Georgia has been invaded by foreign powers many times over the centuries, including Muslim armies from Persia, Arabia and Central Asia, so it's perhaps no surprise that Mtskheta's Svetitskhoveli cathedral is protected by an outer defensive wall. Inside the cathedral the air was heavy with incense, and the walls reverberated with the sound of psalms being chanted. As an atheist who grew up in a Christian country I don't usually find churches all that interesting, but in Georgia it felt like we were witnessing a form of Christianity that was both older and more vital, a resilient faith that had held out in these mountains against wave after wave of invaders.

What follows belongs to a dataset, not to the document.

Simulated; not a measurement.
{"formula": "Y2Zr", "space_group": "I4/mmm", "property": "a calculation that gave no result", "of": {"calculation": "magnetocrystalline anisotropy", "settings": {"functional": "r2SCAN", "self-consistent": false}}, "method": {"name": "magnetocrystalline anisotropy, for the crystal as relaxed in r²SCAN", "program": "dft"}, "notes": ["The remaining notes are on the crystal's structure and ground state.", "r²SCAN can give a metal moments that are too large, or that the real one lacks, and can choose the wrong order."], "caution": "The crystal's structure or ground state is in some doubt; see the notes after the results.", "structure": {"cell": {"a": 3.46, "c": 14.943}, "sites": [["Y", "4e", 0, 0, 0.346], ["Zr", "2a", 0, 0, 0]], "relaxed_in": "r²SCAN", "starting_structure": "a calculated one from the Alexandria database"}, "ground_state": {"method": "r²SCAN", "program": "dft", "energy_above_hull_meV_per_atom": 130, "magnetic_order": "antiferromagnetic"}, "notes_on_the_results": {"notes": ["The anisotropy is not settled, since the spins' response to spin–orbit coupling could not be solved.", "The remaining notes are on the crystal's structure and ground state.", "Another structure of this formula, one built by analogy with a form of Sc₂Zr, in space group C2/m, lies 35 meV per atom below the crystal."]}, "run_times": {"this_calculation": ["r²SCAN single point with force-theorem magnetic anisotropy, stopped by an error, 2 runs (6 atoms, 288 k-points, spin-polarised): 54 to 62 s each on 16 vCPUs (Intel Xeon)."]}}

The robe of Christ is said to lie underneath the cathedral's central nave, and the spot is marked by a pillar adorned with colourful frescoes. The legend goes that the robe was brought from Jerusalem back to Mtskheta by a local Jew named Elias, who acquired it from a Roman soldier after the crucifixion. When Elias returned to Mtskheta his sister, Sidonia, placed her hands on the robe, and was so overcome with emotion that she died on the spot, clutching the garment so tightly that she had to be buried with it.
Like all the stories surrounding these old religious relics, it seemed improbable. But then I would have said the same thing about a Stalin-themed supermarket before our trip to Gori. Perhaps Georgia is just an improbable sort of place.